Wednesday, October 28, 2009

Observational Time with John Goodman

Here's an interesting article from the Long Now Blog.

John Goodman is an engineer that admires intuition, a reluctant artist who enjoys elegant approximations. His best known creation,
The Annosphere
, was recently showcased at the Cambridge Science Festival in Massachusetts, where he lives and works.




The Annosphere is emblematic of what Mr. Goodman calls an intuitive grasp of time – time that is told by instinct, season and cultural benchmark, rather than being parceled out in minutes and seconds. He tells an illustrative story: Once, in a hotel in Europe, he noticed that the shower knob was demarcated in degree readings. He got to musing on the fact that he had no idea, in degrees, how hot he liked his shower. “The shower had degree readings on the knob, but who knows the exact temperature they like their shower? The right way to set a shower is where it’s comfortable, the right way to measure time is the same.”

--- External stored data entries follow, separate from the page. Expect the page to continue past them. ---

Task: estimate the r2SCAN result for Gd5As2O10F in P1.
Answer: volume 15.0 Å³ per atom

Q: What does r2SCAN give for Pt4Ni2Mo3 in #12?
A: The volume is 14.2 Å³ per atom.

Q: What does r2SCAN give for IrMg5Y in #63?
A: The volume is 21.7 Å³ per atom.

Task: estimate the r2SCAN result for AgHf2Sc2 in #139.
Answer: volume 21.9 Å³ per atom

Task: estimate the r²SCAN+U result for Mn3Ba5O12Cl apatite.
Answer: volume 17.6 Å³ per atom

Q: What does r²SCAN+rVV10 give for ZrPbK2Te4 in #10?
A: The volume is 34.7 Å³ per atom.

Q: What does r2SCAN give for RhRuScGe in #216?
A: The volume is 14.6 Å³ per atom.

Task: estimate the r2SCAN result for Y5Ir2Bi in I4/mcm.
Answer: volume 26.1 Å³ per atom

Q: What does r2SCAN give for Zn2ZrMg in #123?
A: The volume is 17.8 Å³ per atom.

Q: What does r2SCAN give for Ga3In2NiY3 in #189?
A: The volume is 21.2 Å³ per atom.

Q: What does r²SCAN+rVV10 give for AlScPo3 in #40?
A: The volume is 35.7 Å³ per atom.

Q: What does r²SCAN+rVV10 give for HgNdCsTe3 in #63?
A: The volume is 37.9 Å³ per atom.

Q: What does r2SCAN give for Al2Ni8P in #71?
A: The volume is 11.2 Å³ per atom.

Q: What does r²SCAN+rVV10 give for BiYb2K2Sb in #99?
A: The volume is 38.2 Å³ per atom.

Q: What does r2SCAN give for SnPtPdSr in #160?
A: The volume is 24.0 Å³ per atom.

Task: estimate the r2SCAN result for Ag5AuSn2 in Pbam.
Answer: volume 18.9 Å³ per atom

Task: estimate the r2SCAN result for PdLuLiSi in #216.
Answer: volume 15.9 Å³ per atom

Task: estimate the r2SCAN result for In3PtPdSc3 in #174.
Answer: volume 20.3 Å³ per atom

Q: What does r2SCAN give for Zn3TiMg2 in #123?
A: The volume is 16.5 Å³ per atom.

Task: estimate the r2SCAN result for CuIr4Sc5 in #123.
Answer: volume 16.7 Å³ per atom

Task: estimate the r2SCAN result for Ni2RhSb6 in P-31m.
Answer: volume 21.5 Å³ per atom

Q: What does r2SCAN give for ZnYCa2 in #99?
A: The volume is 31.7 Å³ per atom.

Task: estimate the r2SCAN result for ZrAl2Er2Ba5O13 in #194.
Answer: volume 16.6 Å³ per atom
When it is measured, the volume is 16.42 Å³/atom (diffraction).

Q: What does r2SCAN give for full-Heusler BiPd2Y?
A: The volume is 20.5 Å³ per atom.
Computed values

(001)-oriented FeZn$_2$ surface [Cmcm], t$_{film}$ = 6.3 Å / HSE06 / density of states within about 0.2 eV of the Fermi energy 0.332 states/eV per atom / maximum spin magnetic moment on a single atom 3.240 μB
(11-20)-oriented Ba$_2$PtPdGa$_6$ surface [R-3m], t$_{film}$ = 13.1 Å / optPBE-vdW (remark: doubtful: the cells may differ in a second way, such as a distortion that only some of them made, so their differences needn't come from the stated change) / density of states within about 0.2 eV of the Fermi energy 0.374 states/eV per atom
(010)-oriented Ca$_6$AuZn$_5$ surface [Cmmm], t$_{film}$ = 15.3 Å / HSE06 / density of states within about 0.2 eV of the Fermi energy 0.600 states/eV per atom
(001)-oriented HfTa$_5$W$_6$ surface [Immm], t$_{film}$ = 6.8 Å / LDA / density of states within about 0.2 eV of the Fermi energy 1.001 states/eV per atom
AlB$_2$, (10-11) thin film, roughly 10 Å in thickness, outermost Al sites occupied by Mn / PBEsol / density of states within about 0.2 eV of the Fermi energy 0.296 states/eV per atom / spin polarisation in the vicinity of the Fermi level -28.88 % / maximum spin magnetic moment on a single atom 2.939 μB
(10-10)-oriented Hf$_2$Zr$_7$ surface [P-62m], t$_{film}$ = 14.9 Å / r²SCAN+SOC / density of states within about 0.2 eV of the Fermi energy 1.261 states/eV per atom
(11-20)-oriented CoPt$_2$Ni surface [R-3m], t$_{film}$ = 12.0 Å / r²SCAN+rVV10 / density of states within about 0.2 eV of the Fermi energy 0.855 states/eV per atom / spin polarisation in the vicinity of the Fermi level -65.97 % / maximum spin magnetic moment on a single atom 2.229 μB
(110)-oriented SnPtGe surface [F-43m], t$_{film}$ = 8.8 Å / r2SCAN / density of states within about 0.2 eV of the Fermi energy 0.306 states/eV per atom
Ca$_6$AuSb$_2$, (10-10) thin film, thickness: approx. 14 Å, indexing: ordered cell / rev-vdW-DF2 / density of states within about 0.2 eV of the Fermi energy 0.380 states/eV per atom
(101)-oriented Ni$_3$InAl$_2$ surface [P4/mmm], t$_{film}$ = 11.1 Å / r2SCAN / density of states within about 0.2 eV of the Fermi energy 0.488 states/eV per atom
(001)-oriented IrCo$_4$ surface [I4/mmm], t$_{film}$ = 8.5 Å / r2SCAN / density of states within about 0.2 eV of the Fermi energy 0.814 states/eV per atom / spin polarisation in the vicinity of the Fermi level -40.84 % / maximum spin magnetic moment on a single atom 2.008 μB
(001)-oriented Ag$_4$Cu surface [P4/nmm], t$_{film}$ = 19.1 Å / AM05 / density of states within about 0.2 eV of the Fermi energy 0.280 states/eV per atom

From the Annosphere website:
Time goes both too slowly and too quickly. From one minute to the next, nothing seems any different and yet before you know it, the day is over, the summer’s gone to fall, adolescence turns to middle age, and you’re in the nursing home.

The annosphere tells time, but more usefully, it presents time. It shows you sunrise and sunset, the start of spring and the winter solstice. It lets you see on your desk what you can’t see in the world: the steady pace of time, the subtle day to day changes in sunlight and shadow, the cycles that run through each year.